Every weekend since the beginning of June, revelers at Ontario weekend destinations, like Sauble Beach, Wasaga Beach and the Elvis Festival in Collingwood, have been catching glimpses of a gaggle of colourful visitors, wheeling their way through the crowds. The visitors - a fleet of Nissan cars decked out in sunny yellow paint and decaled in Nikon and Bolle logos - are part of a promotion for the Toronto-based auto manufacturer.

Every weekend since the beginning of June, revelers at Ontario weekend destinations, like Sauble Beach, Wasaga Beach and the Elvis Festival in Collingwood, have been catching glimpses of a gaggle of colourful visitors, wheeling their way through the crowds. The visitors – a fleet of Nissan cars decked out in sunny yellow paint and decaled in Nikon and Bolle logos – are part of a promotion for the Toronto-based auto manufacturer.

The promotion is designed to build Nissan Canada’s communications database by grabbing traceable consumer e-mail addresses.

Comprised of a dozen students from the Canadian Automotive Institute out of Georgian College in Barrie, Ont., members of the Nissan Summer Patrol groove with beach bums (and even The King himself), introduce them to the cars and distribute sequentially numbered game cards to the weekend partiers.
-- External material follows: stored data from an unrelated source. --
Calculated properties

1. Ge7C (space group Amm2): MS2 density of electronic states g(E) within roughly 0.2 eV on either side of the Fermi level 0.095 states/eV per atom
2. W3Re (space group P2/m): PBEsol density of electronic states g(E) within roughly 0.2 eV on either side of the Fermi level 0.715 states/eV per atom, mean Fermi velocity ⟨vF⟩ 6.109 10⁵ m/s, G_Hill 154.1 GPa, aggregate Young's modulus Y (VRH) 401.4 GPa, Poisson's ratio (Voigt–Reuss–Hill average) 0.302, longitudinal sound velocity vl (polycrystalline) 5.234 km/s
3. B2NAs (space group R3m): PBE density of electronic states g(E) within roughly 0.2 eV on either side of the Fermi level 0.038 states/eV per atom
4. GeTe (space group P63/mmc): r2SCAN (remark: doubtful) density of electronic states g(E) within roughly 0.2 eV on either side of the Fermi level 0.136 states/eV per atom
5. AuBO2 (space group R-3m): revPBE (remark: doubtful) density of electronic states g(E) within roughly 0.2 eV on either side of the Fermi level 0.285 states/eV per atom
6. CSi7 (space group Amm2), -1.2% biaxial strain in the (100) plane: PBEsol density of electronic states g(E) within roughly 0.2 eV on either side of the Fermi level 0.116 states/eV per atom, ΔE vs. the undeformed cell 3.386 meV atom⁻¹, mean in-plane normal stress in the tension-positive convention -2.638 GPa
7. CoNiAl2 (space group Pmm2): AM05 density of electronic states g(E) within roughly 0.2 eV on either side of the Fermi level 0.637 states/eV per atom, mean Fermi velocity ⟨vF⟩ 3.026 10⁵ m/s
8. face-centered cubic titanium: rev-vdW-DF2 density of electronic states g(E) within roughly 0.2 eV on either side of the Fermi level 1.694 states/eV per atom, mean Fermi velocity ⟨vF⟩ 3.500 10⁵ m/s, G_Hill 36.61 GPa, aggregate Young's modulus Y (VRH) 99.14 GPa, elastic constant C11 139.2 GPa, elastic constant C12 100.1 GPa [measured: Ti (P63/mmc): shear modulus 43.8 GPa (293 K, isotropic aggregate), Young's modulus 103 GPa (298 K, wire)]
9. Mo6PtAl (space group Pm-3): RPBE (remark: doubtful) density of electronic states g(E) within roughly 0.2 eV on either side of the Fermi level 0.631 states/eV per atom
10. Ni3Ag3Sn2 (space group P4mm): r2SCAN density of electronic states g(E) within roughly 0.2 eV on either side of the Fermi level 0.538 states/eV per atom
11. InAgF2Cl2 (space group P4mm), at 1 GPa: r2SCAN density of electronic states g(E) within roughly 0.2 eV on either side of the Fermi level 0.184 states/eV per atom
12. TaNb2P3 (space group I4/mmm), at 12 GPa: LAK density of electronic states g(E) within roughly 0.2 eV on either side of the Fermi level 0.641 states/eV per atom
13. 1T''-niobium(IV) telluride, +1.6% biaxial strain in the (001) plane, other dimensions held: r2SCAN+D3(BJ) density of electronic states g(E) within roughly 0.2 eV on either side of the Fermi level 0.405 states/eV per atom, ΔE vs. the undeformed cell 3.841 meV atom⁻¹, mean in-plane normal stress in the tension-positive convention 1.526 GPa
14. Pb2TiNbO6 (space group Pmm2): r2SCAN+rVV10 density of electronic states g(E) within roughly 0.2 eV on either side of the Fermi level 0.249 states/eV per atom
15. α-elemental tantalum, at 5 GPa: r2SCAN+rVV10 density of electronic states g(E) within roughly 0.2 eV on either side of the Fermi level 1.216 states/eV per atom, mean Fermi velocity ⟨vF⟩ 6.403 10⁵ m/s, Drude plasma energy ħω_p averaged over directions 9.143 eV, ρ0λ averaged over transport directions 4.204 10⁻¹⁶ Ω m² [measured: Ta (Im-3m) at ambient pressure: plasma energy 7.2 eV (295 K, Drude fit)]
16. Ti4Al2CN (space group P-3m1): revPBE density of electronic states g(E) within roughly 0.2 eV on either side of the Fermi level 0.450 states/eV per atom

First-principles data

The (0001) surface of hexagonal VSi2 (film thickness 4.2 Å) was studied in PBEsol, where its density of states N(E) averaged over approximately EF ± 0.2 eV equals 0.781 states/eV per atom. Within RPBE, the (10-10) surface of WN (space group P63mc) (10.0 Å film) (remark: doubtful: it includes the strain energy of another functional's geometry) is found to have a surface energy γ of 0.6 J/m². A sheet of Mo3Se4S2 was studied in PBEsol, where its EA equals 4.0 eV. Ag4Br3Cl (space group Pm-3m) was studied in PBEsol, where its calculated band-gap energy equals 0.5 eV.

Computed values

Formula; System; Theory; Remark; Difference in cell dipole moment, after minus before adsorption (positive if its positive end points outward) [e Å]; ZPE correction to E_ads [eV]; Harmonic adsorption entropy at 250 °C and 1 bar [J/(mol K)]
amorphous Si3N4 with 4.3 NH2 and 4.3 NH per 100 Å² of surface; trichloro(propyl)silane adsorbed, surface cell area 1.16 nm²; r²SCAN+rVV10; "one patch of a glass that a learned potential made; the slab has a lower form"; -0.27; 0.01; -181
SiOCH, modeled as methylated amorphous SiO2 with 2.8 Si-CH3 and 1.4 OH per nm²; bis(cyclopentadienyl)dihydridomolybdenum adsorbed, surface cell area 1.45 nm²; r²SCAN+rVV10; "one patch of a glass that a learned potential made; the slab may have a lower form"; 0.34; 0.04; -177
DFT results

crystal; space group; theory; average first-shell bond length around the B site [Å]
B4NP2Sb; Pm; DFT (r2SCAN); 1.874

Participants can win prizes if they enter the contest online (thus supplying their e-mail address, plus other vitals) at the Patrol’s Web site, www.summerpatrol.nissan.ca, which was designed by Adeo Communications of Toronto.

Over a two-month span, last year’s pilot reached an estimated 600,000 individuals, plus 16% of the 19,900 contest cards were registered on the Web site. This year, the numbers have doubled. Approximately 30,000 cards have been distributed, and to-date, just over 32% of all game card recipients entered the contest online, which closes on Labour Day.

‘Last year, we went into this with our eyes closed, but this year we’re matching the cars better to the events, there are more people involved and we’re going to more sites,’ says Jean-Luc Lemire, manager of events and promotions for Nissan Canada. ‘This is a very active promotion. Some of our [automotive] competitors park their cars in front of a theatre, for example, but cars can’t talk. We, on the other hand, invite people to experience the cars and introduce people with a matching lifestyle to the appropriate automobile.’

Aimed at a more adventurous crowd (both male and female), aged between 25 and 55, the Summer Patrol has evolved over the last year, according to Ian Malcolm, president of Toronto’s Desperado Marketing, which designed and executed the Patrol.

‘We found some things that worked and some that didn’t. Last year we went to more community events, but this year the Patrol is more sporting-event focused,’ he says.

Lemire explains that although the Elvis Festival isn’t exactly the sportiest of events, the Patrol showed up among the sideburned fanatics because it was a family event where they could distribute information on Nissan’s family vehicles, like the Altima and the Maxima.

Prizes include a one-year lease on a new 2002 Nissan Xterra as well as prizes from its partners Helly Hansen, Bollé Canada, EMI Music Canada, Tecnica and PowerBar. These all are brands that Nissan works with year round on other events, so as to keep its partner branding consistent.

Plus, Nissan wanted to up the prizing. Since the Summer Patrol’s theme was outdoor activity, prizes like inline skates from Tecnica and Helly Hanson’s summer gear (shorts and shirts) were a logical match.

Patrol staff have also been cross-promoting Nikon’s new Coolpix digital camera. In keeping with the interactive experience, Patrollers have doubled as shutterbugs: they’ve been snapping pictures at every event and posting a selection of shots in the Nikon Digital Gallery at the Patrol Web site – most notably lots of shots of Elvis impersonators posing in front of the colourful Patrol fleet.